The brilliant inventor of sleekly designed, user friendly gadgets that revolutionized the way the world thinks about computers was a poorly made machine, incapable of love, kindness, selflessness or even basic human decency.

That’s the thesis of “Steve Jobs,” Danny Boyle’s fascinating, if flawed, expedition into the volatile mind of the late genius who co-founded Apple and made it possible for many of us to enter into a passionate, co-dependent relationship with our iPhones.

(Oh, precious iPhone, how do I love thee? Let me count the ways.)

(Ahem. Sorry.)

Boyle’s film benefits greatly from a whip-smart script by that maestro of intelligent, playful dialogue, Aaron Sorkin, and by the fact that it is 10 times bolder, more ambitious and more absorbing than the 2013 Jobs biopic starring Ashton Kutcher.

At the center of the movie is a mesmerizing, maniacal performance by Michael Fassbender, who seemed an odd choice to portray one of the geekiest innovators of all time.

Fassbender is a marvelous actor, but he oozes sex appeal and a shark-like menace not typically associated with a man famous for his spectacles, white sneakers, mom jeans and black turtleneck. I’ll admit I was extremely skeptical going into “Steve Jobs” that the fiery, Irish star of “Shame” and “Twelve Years a Slave” could pull this off. The crazy thing is how well this unlikely casting choice works.

Fassbender’s intensity, his gift for plumbing the depths of tortured souls and, yes, even the more seductive qualities that have made him quite popular with the ladies combine to create the perfect embodiment of Sorkin’s Jobs, who is — not to mince words — a monumental douchebag.

Yet, he’s a douchebag who radiates a strange, irresistible charisma. We hate this guy. We really do. But we’re also strangely drawn to him.

Fassbender also shares an electric chemistry with co-star Kate Winslet, who plays Jobs’ long-suffering longtime confidante, Apple marketing exec Joanna Hoffman.

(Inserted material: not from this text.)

A fitted model's guesses for possibly hypothetical materials.

Formula; Space group; Theory; Static k value
Ba2SbH; R-3m; ML-HSEsol; 21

She’s so good, you’ll forgive her inconsistent Polish accent.

“Steve Jobs” is basically Steve and Joanna’s bizarre love story, albeit a platonic one.

“Why have we never slept together?,” Jobs asks Hoffman in one typically Sorkinesque scene.

“Because we’re not in love,” Hoffman snaps, all business.

If you sat through the dull and plodding 2013 Jobs biopic then you’ll recognize it as no small mercy that Boyle and Sorkin have hit upon a refreshingly innovative structure for their version of Steve’s story.

“Steve Jobs” unfolds in three acts, each of them set in the hours before a big product launch. Ever the edgy stylist, Boyle stages each one in a different cinematic format to reflect the passing of technological eras — the first in low-tech 16 mm film, the second in shiny 35 mm, the finale in coolly detached digital.

The film has the minimalist, intimate, talk-heavy feel of a play. It’s also very similar to Sorkin’s script for “The Social Network,” wielding a veritable hatchet at Jobs’ character in a portrayal that may or may not be fair but is utterly hypnotizing to watch.

Our first impression of Jobs is anything but favorable as he juggles familial and professional responsibilities behind the scenes of the 1984 unveiling of the first Macintosh computer.

While Jobs obsesses over technical difficulties and the fact that he wasn’t chosen as Time magazine’s Man of the Year, Hoffman struggles to keep her mercurial boss focused on the tasks at hand, which include placating ex-girlfriend Chrisann Brennan (Katherine Waterston) even as he denies paternity of her precocious child, Lisa (Makenzie Moss).

Yes, Sorkin’s Jobs is a man cold-hearted enough to proclaim his lack of parental responsibility to a 5-year-old girl’s adorable face, even after she proudly proclaims, “My Daddy named a computer after me.”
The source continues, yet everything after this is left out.